The Convention on International Trade and Endangered Species of Wild Fauna and Flora (CITES) governments voted against proposals to list three hammerhead sharks (Scalloped, Great and Smooth), the Oceanic Whitetip and the Spiny Dogfish in Appendix II of the Convention, which would enforce better management of the fisheries for international commercial trade and allow their declining populations to recover.
However, governments did vote to include the Porbeagle Shark – overfished primarily for its meat and fins – in Appendix II.
“Once again CITES has failed to listen to the scientists. The decision not to list all of these sharks today is a conservation catastrophe for these species,” said Glenn Sant, Global Marine Programme Co-ordinator for TRAFFIC.

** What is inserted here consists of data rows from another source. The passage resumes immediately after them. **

DFT results

Mg3RuO5 (magnesium ruthenium oxide) [Cmme]; r2SCAN+U; theoretical density 4.44 g/cm3; decomposition energy ΔEd (compound minus competing phases) 13 meV/atom
MnRu2Se5 (manganese ruthenium selenide) [Pmn21]; r2SCAN+rVV10; theoretical density 7.31 g/cm3; decomposition energy ΔEd (compound minus competing phases) 52 meV/atom; cohesive energy Ec 4.39 eV per atom
Cs2GeSi [P23]; DFT-r2SCAN; theoretical density 3.80 g/cm3; decomposition energy ΔEd (compound minus competing phases) 5 meV/atom; cohesive energy Ec 2.72 eV per atom
SrMo2O7 (strontium molybdenum oxide) [P1]; DFT-r2SCAN; theoretical density 4.54 g/cm3; decomposition energy ΔEd (compound minus competing phases) 38 meV/atom; cohesive energy Ec 5.75 eV per atom
RbNiO2 (rubidium nickel oxide) [Cmce]; DFT-r2SCAN; theoretical density 4.31 g/cm3; decomposition energy ΔEd (compound minus competing phases) 81 meV/atom; cohesive energy Ec 4.02 eV per atom
PdC (palladium carbide) [P21/m]; r2SCAN+rVV10; theoretical density 8.24 g/cm3; decomposition energy ΔEd (compound minus competing phases) 89 meV/atom; cohesive energy Ec 5.99 eV per atom; electronic DOS g(EF) 0.72 per eV per atom
intermetallic Ca2RuIn [Immm]; DFT-r2SCAN; theoretical density 4.24 g/cm3; decomposition energy ΔEd (compound minus competing phases) 311 meV/atom; cohesive energy Ec 3.25 eV per atom; electronic DOS g(EF) 0.56 per eV per atom
NiSe4 (nickel selenide) [R-3]; r2SCAN+rVV10; theoretical density 5.98 g/cm3; decomposition energy ΔEd (compound minus competing phases) 132 meV/atom; cohesive energy Ec 3.22 eV per atom; electronic DOS g(EF) 0.71 per eV per atom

“Populations of these sharks have declined by more than 90% in some areas, many of them caught illegally and destined to end up in the shark-fin trade. They are targeted because of their high value.”
“The current level of trade in these species is simply not sustainable.”
The rejection of three of the four sharks proposals follows the failure of other marine proposals at CITES last week to introduce stronger trade restrictions for Red and Pink corals, and an outright ban on the international commercial trade of Atlantic Bluefin Tuna – both despite overwhelming scientific evidence that additional protection for these species is needed.
“These marine species are in dire need of stronger trade protections and sound management. We will continue to fight for this,” said Carlos Drews, Director, Species Programme, WWF International.
“The vitality of our oceans upon which millions of people depend, relies on healthy populations of species such as sharks and corals.”
The sharks discussed at today’s meeting are particularly vulnerable to overfishing because they are all slow growing, late to mature, long-living and produce few young, which means it is difficult for populations to recover from overfishing.